My name is David Zhang, and I’ll be contributing to Flamenco over the summer, with improvements including allowing jobs to be paused and introducing sample-based distributed rendering of single images, which brings about better resource management and more flexible job scheduling.

For more details of implementation, see my original proposal

Synopsis

The objective of this project is to enhance the distributed rendering and task execution capabilities within Blender through several key improvements.

Firstly, we introduce the ability to pause jobs and submit them in a paused state, providing users with increased control over their rendering workflow and resource allocation. This feature will be particularly advantageous during peak usage periods or when prioritizing specific tasks.

Furthermore, we address the challenge of distributed rendering of single images by adopting a sample-based rendering approach.
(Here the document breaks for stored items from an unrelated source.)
Within DFT-r2SCAN, Ga₂NAs (space group P3m1) (ε_biax = +2.4% in the (0001) plane, all other strains zero) is found to have a mean distance to the nearest neighbour of 2.135 Å, a shortest distance from As to its first shell of neighbours of 2.353 Å and a longest distance from As to its first shell of neighbours of 2.492 Å.
Within DFT-PBE, Hg2AsBr (space group P3m1) (on the lattice of Hg2AsCl) is found to have a mean distance to the nearest neighbour of 2.675 Å and a mean distance from the Br site to its 4 nearest neighbours of 3.023 Å.
Within DFT-PBEsol, La2Cu2I (space group P-6m2) (on the lattice of La2Ni2I) is found to have a mean distance to the nearest neighbour of 2.824 Å and a mean distance from the Cu site to its 3 nearest neighbours of 2.345 Å.
Within DFT-PBEsol, Al3S4 (space group Fd-3m) (+2.25% shear strain between [001] and [110]) is found to have a mean distance to the nearest neighbour of 2.329 Å, a shortest distance from Al to its first shell of neighbours of 2.289 Å and a longest distance from Al to its first shell of neighbours of 2.434 Å.
Within PBE+D3(BJ), trigonal Se (space group P3221) (-1.6% biaxial strain in the (10-10) plane) (remark: doubtful: the result may have an error that comes from the set-up or the analysis) is found to have a mean distance to the nearest neighbour of 2.437 Å.
SnSeS (space group P3̄m1) (constrained to the MoSeS lattice) was studied in PBE+D3(BJ), where its mean distance to the nearest neighbour equals 2.661 Å and its mean distance from the Sn site to its 6 nearest neighbours equals 2.678 Å.
Within DFT (LDA), a 2D form of CuGaAsCl (constrained to the CuScAsCl lattice) is found to have a mean distance to the nearest neighbour of 2.351 Å, a height between the outermost atoms of 3.722 Å and a mean distance from the Ga site to its 7 nearest neighbours of 2.610 Å.
NaSr₂SiI (space group P4mm) ([001] axis strained by +2%, remaining dimensions unchanged) was studied in DFT-PBEsol, where its mean distance to the nearest neighbour equals 3.036 Å, its shortest distance from Sr to its first shell of neighbours equals 3.061 Å and its longest distance from Sr to its first shell of neighbours equals 3.411 Å.
Within DFT-PBE, Na₂SeO (space group P31m) (constrained to the Na₂SO lattice) is found to have a mean distance to the nearest neighbour of 2.094 Å and a mean distance from the Se site to its first shell of neighbours of 1.874 Å.
HfTi₃O₈ (space group P2/m) (ε_biax = -1.5% in the (001) plane, all other strains zero) was studied in DFT-PBEsol, where its mean distance to the nearest neighbour equals 1.950 Å, its shortest distance from Hf to its first shell of neighbours equals 2.022 Å and its longest distance from Hf to its first shell of neighbours equals 2.063 Å.
Within PBE+D3(BJ), Sb3B5N8 (space group P3m1) (on the lattice of Al3B5N8) is found to have a mean distance to the nearest neighbour of 1.727 Å and a mean distance from the Sb site to its first shell of neighbours of 2.134 Å.
In₂NP (space group P3m1) (+1.5% shear deformation between [112̄0] and [0001]) was studied in DFT-PBEsol, where its mean distance to the nearest neighbour equals 2.265 Å, its shortest distance from In to its first shell of neighbours equals 2.164 Å and its longest distance from In to its first shell of neighbours equals 2.550 Å.
CaMnIrP₂ (space group I4̄m2) (constrained to the CaMnCoP₂ lattice) was studied in DFT-PBEsol, where its mean distance to the nearest neighbour equals 2.399 Å and its mean distance from the Ir site to its 4 nearest neighbours equals 2.260 Å.
Within DFT-PBEsol, GaAl₃P₂As₂ (space group Pm) ([001] axis strained by +2.4%, remaining dimensions unchanged) is found to have a mean distance to the nearest neighbour of 2.412 Å, a shortest distance from P to its first shell of neighbours of 2.400 Å and a longest distance from P to its first shell of neighbours of 2.410 Å.
Within DFT-PBEsol, Zr4S5Se3 (space group Cm) (on the lattice of Sn4S5Se3) is found to have a mean distance to the nearest neighbour of 2.588 Å and a mean distance from the Zr site to its 6 nearest neighbours of 2.608 Å.
zinc blende ZnS (ε_biax = +2.4% in the (001) plane, all other strains zero) was studied in DFT-PBE, where its mean distance to the nearest neighbour equals 2.396 Å, its shortest distance from Zn to its first shell of neighbours equals 2.396 Å and its longest distance from Zn to its first shell of neighbours equals 2.396 Å.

This method ensures more efficient utilization of computational resources across nodes, minimizing memory usage and avoiding artifacts caused by boundary dependencies.

Benefits

The benefits of these improvements to Blender and its community of artists are manifold. Artists will experience enhanced rendering efficiency and flexibility, enabling them to focus more on creativity and less on managing technical constraints. The introduction of job pausing and the ability to submit jobs in a paused state will allow for better resource management, reducing wait times and optimizing the use of available computational resources. The distributed rendering improvements will directly benefit artists working on complex scenes by reducing rendering times and improving image quality, without the need for extensive technical adjustments. These developments will also support future Blender enhancements by providing a more robust and flexible framework for distributed task execution and rendering.

Deliverables

The final deliverables of this project include

  1. New buttons and options for pausing and submitting jobs in a paused state in both the Manager web interface and the Flamenco Blender add-on. Pausing tasks are supported in the meantime.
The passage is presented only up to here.